I love the outback, and the far north of Western Australia has always intrigued me. When my daughter was younger our family did a few trips up north during the school holidays. On those trips we travelled up the Great Northern Highway, through old mining towns like Cue and Meekatharra, to the Karajini National Park. We visited some magical places such as a canyon full of beautiful Indigenous Australian rock carvings, climbed through gorges and swam under waterfalls.
On another trip we travelled for six weeks, north from Perth as far as Fitzroy Crossing. We were planning to travel all the way up to Darwin, but didn't get that far as we didn't want to rush...and there was so much to see. We camped in Broome for about three weeks in the middle of winter...it was so warm we could swim in the ocean every day.

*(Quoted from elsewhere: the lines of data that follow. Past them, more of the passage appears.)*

Computed values

Formula & Symmetry & Method & Remark & Result \\
\hline
SnGe3S4 & Pm & HSE06 with spin–orbit coupling & - & undoped Seebeck coefficient (best conducting, 900 K) -382 μV/K; undoped Seebeck coefficient (second, 900 K) -556 μV/K; undoped Seebeck coefficient (third, 900 K) 213 μV/K \\
Mg2HfZrN4 & P2/m & r²SCAN with spin–orbit coupling & - & undoped Seebeck coefficient (best conducting, 900 K) -444 μV/K; undoped Seebeck coefficient (second, 900 K) -442 μV/K; undoped Seebeck coefficient (third, 900 K) -327 μV/K \\
Be1 Cu2 Ge1 S4 & I$\bar{4}$2m, no. 121 & HSE06 with spin–orbit coupling & - & undoped Seebeck coefficient (a, 900 K) -373 μV/K; undoped Seebeck coefficient (c, 900 K) 444 μV/K \\
Ag2BiScSe4 & P2/m & r²SCAN with spin–orbit coupling & The undoped crystal's own electrons and holes change the coefficient by 10 μV/K or more up to 10¹⁸ per cm³ at 600 K and up to 10¹⁹ at 900 K, and the second set's often at heavier doping and lower temperature too. Those values hang on the gap, and on giving electrons and holes the same relaxation time. r2SCAN usually makes a gap too narrow. HSE06 gives these bands a gap of 0.70 eV & undoped Seebeck coefficient (third, 300 K) -303 μV/K; undoped Seebeck coefficient (third, 600 K) -158 μV/K; undoped Seebeck coefficient (third, 900 K) -40 μV/K \\
delafossite CuTaN$_2$ & - & r²SCAN with spin–orbit coupling & The undoped crystal's own electrons and holes change the coefficient by 10 μV/K or more up to 10¹⁸ per cm³ at 600 K and up to 10¹⁹ at 900 K, and the second set's often at heavier doping and lower temperature too. Those values hang on the gap, and on giving electrons and holes the same relaxation time. r2SCAN usually makes a gap too narrow. HSE06 gives these bands a gap of 1.45 eV & undoped Seebeck coefficient (600 K) -63 μV/K; undoped Seebeck coefficient (900 K) -97 μV/K \\
Bi4MgO8 & P-1 & HSE06 with spin–orbit coupling & - & undoped Seebeck coefficient (900 K) -458 μV/K \\
Ba1 Ca1 Pb1 & Pnma, no. 62 & r²SCAN with spin–orbit coupling & The undoped crystal's own electrons and holes change the coefficient by 10 μV/K or more up to 10¹⁹ per cm³ at 600 K and up to 10²⁰ at 900 K, and the second set's often at heavier doping and lower temperature too. Those values, of which some even have their sign reversed, hang on the gap, and on giving electrons and holes the same relaxation time. r2SCAN usually makes a gap too narrow. HSE06 gives these bands a gap of 0.38 eV & undoped Seebeck coefficient (a, 300 K) 258 μV/K; undoped Seebeck coefficient (a, 600 K) 108 μV/K; undoped Seebeck coefficient (a, 900 K) 37 μV/K; undoped Seebeck coefficient (b, 300 K) -274 μV/K; undoped Seebeck coefficient (b, 600 K) -160 μV/K; undoped Seebeck coefficient (b, 900 K) -109 μV/K \\
Ag1 Hg2 In1 S4 & I$\bar{4}$2m, no. 121 & HSE06 with spin–orbit coupling & - & undoped Seebeck coefficient (600 K) -561 μV/K; undoped Seebeck coefficient (900 K) -361 μV/K \\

r²SCAN on r²SCAN+rVV10 geometries predicts that 2H-WSe2 (space group P63/mmc) doped with 2.0×10²¹ cm⁻³ tantalum occupying 12.5% of the tungsten sites (bulk layered crystal, periodic array of neutral dopants, at the undoped r2SCAN+rVV10 lattice, no spin-orbit coupling) (remark: not checked against measurements) has a depth of EF below the valence-band edge for rigid undoped-host bands with the same hole count of 0.456 eV and a rigid-band density of states at the Fermi level of the undoped host at the same hole concentration of 1.2e+22 per eV per cm³.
## trigonal PbRbSbCl6 (P312, trigonal), neutral Pb antisite on the Cl site (PbCl), supercell size: 27 atoms, reference: pure elements
PBEsol+D3(BJ) results
remark: doubtful: it includes the strain energy of another functional's geometry
defect formation enthalpy ΔH_f: 2.9 eV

Computed values

## Sr2Rh12Si7 (P-6, #174)
r²SCAN results
CIELAB lightness L*: 79
a*: 0.00
CIE 1976 b* coordinate: 2
C* value in CIELAB color space: 2

## Ti4VFe3 (P4/mmm, #123)
r²SCAN results
incompressibility: 170 GPa

## Ti3NbSb (P-1, #2)
r²SCAN results
single-crystal elastic constant C24: -4.8 GPa
single-crystal elastic constant C25: 6.8 GPa
single-crystal elastic constant C26: 19.5 GPa
single-crystal elastic constant C34: 4.3 GPa
single-crystal elastic constant C35: -4.3 GPa
single-crystal elastic constant C36: -3.6 GPa

## LaScAs2 (R-3m, #166)
HSE results
calculated band-gap energy: 0.0 eV

## C16H14IN3O2 (P1, #1)
r2SCAN+rVV10 shifted to the HSE06 gap results
principal refractive index at 589 nm (16° from a): 1.65
RI at 589 nm (vibration direction 20° from b): 1.92
589 nm refractive index for polarization 24° off the c-axis: 2.11

## Tl3AsSe4 (Pnma)
r2SCAN+rVV10 results
valence-band separation E_v1 − E_v2: 0.00 eV

## LaPt3Au2 (P6/mmm, #191)
r²SCAN results
unscreened Drude plasma frequency ħω_p: 4.35 eV
smallest eigenvalue of the unscreened plasma frequency tensor: 3.83 eV
lowest plasmon energy: 9.16 eV
−Re(ε)/Im(ε) at a wavelength of 633 nm: 0.14
solar absorptance of an opaque sample: 40 %
luminous transmittance T_lum for a 10 nm thin film: 24 %

## KSrBP2O8 (Cc)
r²SCAN results
average net Bader charge per K atom: 0.89 e
average net Bader charge per Sr atom: 1.72 e
average net Bader charge per B atom: 2.46 e
average net Bader charge per P atom: 3.88 e
average net Bader charge per O atom: -1.60 e

## C28H32NiP2S2 (P-1, #2)
r2SCAN+rVV10 results
average Bader volume of Ni: 14.4 Å^3
average Bader volume of C: 11.7 Å^3
average Bader volume of P: 10.4 Å^3
average Bader volume of H: 6.6 Å^3
average Bader volume of S: 25.2 Å^3

## NaCuMnCl6 (P312, #149)
r2SCAN+U results
formation energy from the elements: -1.2 eV/atom

## Y8BTe4S3 (R-3m, #166)
r2SCAN+rVV10 results
EFG tensor eigenvalue V_zz for B: -0.06 ×10²¹ V/m²
B-site field-gradient asymmetry parameter: 0.00
abs(C_Q) for B: 0.057 MHz
highest-frequency B NQR line: 0.029 MHz
EFG tensor eigenvalue V_zz for S: -0.69 ×10²¹ V/m²
S-site field-gradient asymmetry parameter: 0.85

## Fe2RuI8 (C2/m, #12)
r2SCAN+U+rVV10 results
energy above the ground-state hull: 101 meV atom⁻¹
ρ_calc: 5.17 g/cm3
ΔH_f (incl. SOC): -0.177 eV/atom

Compound; Symmetry; Case; Method; Result
Cu₄SbAs; P4mm; P replacing As, under +2.25% of biaxial strain in the (001) plane, 1 in 4; PBE; N(E) within ~0.4 eV of EF 0.327 states/eV per atom
GaAlS₂Te; Imm2; I replacing Te (next to 2 Ga), 1 in 6; MACE-MPA-0 (machine-learned potential); ΔE_sub 0.45 eV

When monoclinic SnZrHf2S7Te in Cm, monoclinic (1 + 1 superlattice) is calculated with rev-vdW-DF2, the formation enthalpy is -1.30 eV atom⁻¹.

We ran PBEsol on rhombohedral Cu2NiSr in R3m, rhombohedral and found that its calculated band gap Eg is 0.00 eV.

When an atomically thin sheet of ErHCl (two layers, parallel, Cl over Cl) is calculated with rVV10, the calculated band gap Eg is 0.00 eV.

We ran r²SCAN on monoclinic AgCuY2Sr2SeSTe4 in Cm, monoclinic (2 + 2 superlattice) and found that its harmonic mean of the directional hole effective masses is 0.411 m0.

When trigonal Ti6CN2 in P-31m, trigonal is calculated with MACE-MPA-0 (machine-learned potential), the incompressibility is 167 GPa.

When Ti6NbMoCu4 in Pmmm (1 + 1 superlattice) is calculated with PBEsol, the formation enthalpy is -0.06 eV atom⁻¹.

When monoclinic Sn2In2AuSb in P2/c, monoclinic (2 + 2 superlattice) is calculated with r²SCAN, the calculated band gap Eg is 0.00 eV.

When AgCuCdSnSe2S2 in C2 (1 + 1 superlattice) is calculated with revPBE0, the photon energy at which the absorption coefficient reaches 10 μm⁻¹ is 1.921 eV, the R(589 nm) is 24.88 %, the refractive index at 589 nm is 2.875, the optical extinction coefficient at a wavelength of 589 nm is 0.542, the refractive index at 193 nm is 2.337 and the optical extinction coefficient at a wavelength of 193 nm is 1.241.

When Rb2SrCaAsP in Pmm2 (1 + 1 superlattice) is calculated with SCAN, the effective mass of electrons is 0.27 m0.

We ran PBEsol on CsRbCu2SSe in Amm2 (1 + 1 superlattice) (remark: doubtful) and found that its harmonic mean of the directional hole effective masses is 0.510 m0.

When Ag3Al in Pmmn is calculated with HSE06, the mean atomic volume is 16.9 Å³/atom.

We ran PBEsol on orthorhombic Y2Si3Ge3 in Amm2, orthorhombic (1 + 1 superlattice) and found that its calculated band gap Eg is 0.00 eV.

We ran r²SCAN on Hf4PdCu in Cmmm and found that its formation enthalpy is -0.34 eV atom⁻¹.

We ran MACE-MPA-0 (machine-learned potential) on U2CuAuSn2 in P-3m1 (2 + 2 superlattice) and found that its Voigt–Reuss–Hill shear modulus is 33.75 GPa, its VRH Young's modulus is 91.31 GPa, its ν (Hill average) is 0.353, its longitudinal sound velocity vl (polycrystalline) is 3.412 km/s, its transverse sound velocity vt of the polycrystalline aggregate is 1.628 km/s and its Debye temperature from elastic wave velocities is 197.1 K.

We ran MS-B86bl on rhombohedral GaHf2C in R3m, rhombohedral (remark: doubtful: it includes the strain energy of another functional's geometry) and found that its formation enthalpy is -0.78 eV atom⁻¹.

We ran OFR2 on monoclinic NbHfMgC in P2/c, monoclinic (2 + 2 superlattice) and found that its formation enthalpy is -0.45 eV atom⁻¹.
DFT results

Task: estimate the DFT-PBEsol result for the (100) surface of ZnSr2NAs (P2_1/m) (19.5 Å thin film).
Answer: computed band gap Eg 0.51 eV

Task: estimate the DFT-HSE06 result for the (010) surface of HfAs (Cmcm) (9.7 Å thin film).
Answer: computed band gap Eg 0.00 eV

Q: What does WC give for the (11-20) surface of CrTl2F6 (P-3m1) (8.7 Å thin film)?
A: The computed band gap Eg is 0.00 eV.

Task: estimate the PBEsol+DMFT result for ScTiIr (P-62m).
Answer: computed band gap Eg 0.00 eV

Task: estimate the PBEsol+DMFT result for the (010) surface of NiPd2Te2 (Ibam) (11.3 Å thin film).
Answer: computed band gap Eg 0.00 eV

Task: estimate the HSEsol result for the (100) surface of InPd2BaGe (P4/nmm) (6.7 Å thin film).
Answer: computed band gap Eg 0.00 eV

Q: What does HISS give for Zn4Pd5Pt4 (I4/m)?
A: The computed band gap Eg is 0.00 eV.

Task: estimate the HISS result for CrHfSi (Pnma).
Answer: computed band gap Eg 0.00 eV

Task: estimate the HSE12s result for the (10-10) surface of SnBr2 (P6_3/m) (14.3 Å thin film).
Answer: computed band gap Eg 3.26 eV
Experiment gives bulk SnBr2 (Pnma) a band gap of 3.4 eV (powder, 300 K, diffuse reflectance).

Task: estimate the DFT-r2SCAN result for the (10-10) surface of In2Ag3La (P6_3/mmc) (4.1 Å thin film).
Answer: computed band gap Eg 0.00 eV

Task: estimate the DFT-r2SCAN result for Sn6PdBa2 (P-3m1).
Answer: computed band gap Eg 0.00 eV

Q: What does SOGGA11-X give for AlGaP2S6Se2 (P1)?
A: The computed band gap Eg is 5.01 eV.

Q: What does PBEsol+D3(BJ) give for the (10-10) surface of Ca3STe2 (P6_3/mmc) (3.7 Å thin film)?
A: The computed band gap Eg is 0.45 eV.

Q: What does HSE06+D3(BJ) give for GaAuBrI3 (P1)?
A: The computed band gap Eg is 2.98 eV.

Q: What does OFR2 give for AlNiPdHf (P6_3mc)?
A: The computed band gap Eg is 0.00 eV.

Q: What does DFT-HSE06 give for MgPt2Ga (P63/mmc)?
A: The computed band gap Eg is 0.00 eV.

Task: estimate the PBEsol+DMFT result for the (10-10) surface of Sn2Ga3FeSc3 (P-62m) (6.0 Å thin film).
Answer: computed band gap Eg 0.00 eV

Q: What does DFT-r2SCAN give for the (11-20) surface of LaCsTe2 (R-3m) (4.7 Å thin film)?
A: The computed band gap Eg is 2.72 eV.

Task: estimate the DFT-HSE06 result for the (100) surface of Fe2Pd8Ag (C2/m) (19.8 Å film).
Answer: computed band gap Eg 0.00 eV

Task: estimate the DFT-HSE06 result for the (10-10) surface of Zn2Cd3MgS6 (P31m) (6.0 Å thin film).
Answer: computed band gap Eg 3.47 eV

Q: What does DFT-PBEsol give for Co3B (Pnma)?
A: The computed band gap Eg is 0.00 eV.
In experiments on it, the band gap is 0 eV (a metal, no gap).

Q: What does DFT-r2SCAN give for a (100) film of Fe10Si (with a thickness of about 10 Å)?
A: The computed band gap Eg is 0.00 eV.

Task: estimate the TASK result for a sheet of NbW2S3Te3 (Cm) (3 layers).
Answer: computed band gap Eg 0.00 eV

Q: What does BEEF-vdW give for the (100) surface of Pd8Al2Sb (C2/m) (19.8 Å film)?
A: The computed band gap Eg is 0.00 eV.

Task: estimate the r²SCAN-L result for PtCoO3 (Cmmm).
Answer: computed band gap Eg 0.00 eV

Task: estimate the PBEsol+DMFT result for PdPtFe2 (P4/mmm).
Answer: computed band gap Eg 0.00 eV

Task: estimate the DFT-HSE06 result for the (11-20) surface of ZrTi3C2S2 (P3m1) (4.8 Å film).
Answer: computed band gap Eg 0.00 eV

Task: estimate the BLYP result for the (010) surface of K2N2F (C2/m) (5.7 Å thin film).
Answer: computed band gap Eg 0.00 eV

Task: estimate the WC result for the (111) surface of OsBa2H6 (Fm-3m) (18.4 Å thin film) (remark: doubtful: the pseudopotential, basis or grid may have caused an error).
Answer: computed band gap Eg 1.88 eV

Task: estimate the DFT-PBEsol result for Al8N4As3P (Cm).
Answer: computed band gap Eg 0.00 eV

Task: estimate the DFT (LDA) result for the (010) surface of Cu2SiTe3 (Cc) (12.5 Å thin film).
Answer: computed band gap Eg 0.00 eV

Q: What does DFT-HSE06 give for the (110) surface of Au4TiMg (P4/mmm) (9.6 Å thin film)?
A: The computed band gap Eg is 0.00 eV.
Calculated properties

Crystal & Space group & Case & Theory & Average κL at 300 K (MLIP, BTE) [W/mK] & Highest principal lattice thermal conductivity at 300 K from the Peierls–Boltzmann equation with a machine-learned force field [W/mK] & Lowest directional lattice thermal conductivity at 300 K from the Boltzmann transport equation with a machine-learning interatomic potential [W/mK] & max/min LTC anisotropy at 300 K (MLIP-BTE) & Isotopically pure mean κL at 300 K (MLIP, BTE) [W/mK] & Average phonon linewidth as a percentage of frequency at 300 K from a BTE calculation with a machine learning potential (MLP) [%] \\
\hline
In2GeTe & I-42d & temperature: 300 & Boltzmann equation in PET-MAD, on a structure that the potential relaxed and DFT didn't & 4.76 & 4.93 & 4.42 & 1.12 & 4.81 & 1.10 \\
GaCo4CuSe8 & F-43m & temperature: 300 & Boltzmann equation in PET-MAD, on a structure that the potential relaxed and DFT didn't & 11.60 & 11.60 & 11.60 & 1.00 & 11.91 & 0.56 \\
Zn2TeO5 & C2/c & temperature: 300 & Boltzmann equation in PET-MAD, on a structure that the potential relaxed and DFT didn't & 2.97 & 3.87 & 2.37 & 1.63 & 2.99 & 3.29 \\
MgZnTeSe & R3m & temperature: 300 & Boltzmann equation in PET-MAD, on a structure that the potential relaxed and DFT didn't & 8.00 & 8.12 & 7.94 & 1.02 & 8.40 & 1.28 \\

It's truly magical up there and I'd recommend a trip to anyone. Although it's much more developed now than it would have been twenty or even ten years ago, it's still relatively uncommercialised, compared to many places in Australia. In many ways, the Kimberley and Pilbara regions are some of Australia's last frontiers.
Over the years I've noticed that many people born in Western Australia haven't explored much, if any, of their vast and spectacular state, whereas travellers from overseas venture far and wide. Why is that?
The drive north from Perth to Broome is beautiful. Just before the turn off to Broome there's a rather spooky stretch of road that passes through Roebuck Plains. If you can time your journey, driving through this area as the sun is setting is quite incredible - there's something very humbling about the stark severity of the Australian outback.
Once past Broome there are islands off the coast that can be rented by groups or families - this is a truly amazing experience. Watching the lights of Onslow twinkling along the Onslow shore from your own private island is a once in a lifetime opportunity.
I really enjoy the nothingness. You can drive for hours and only see road trains. I also love the smell of the scrub near the coast up north, it makes you feel like you're REALLY on holiday and that you're miles from anywhere.
Yes, as far as Cape Leveque. The coastline is amazing, and the colours of the inland simply breathtaking. Forget Broome except for the Bird Observatory. It is over-hyped and has a seamy side which needs to be addressed with better social services.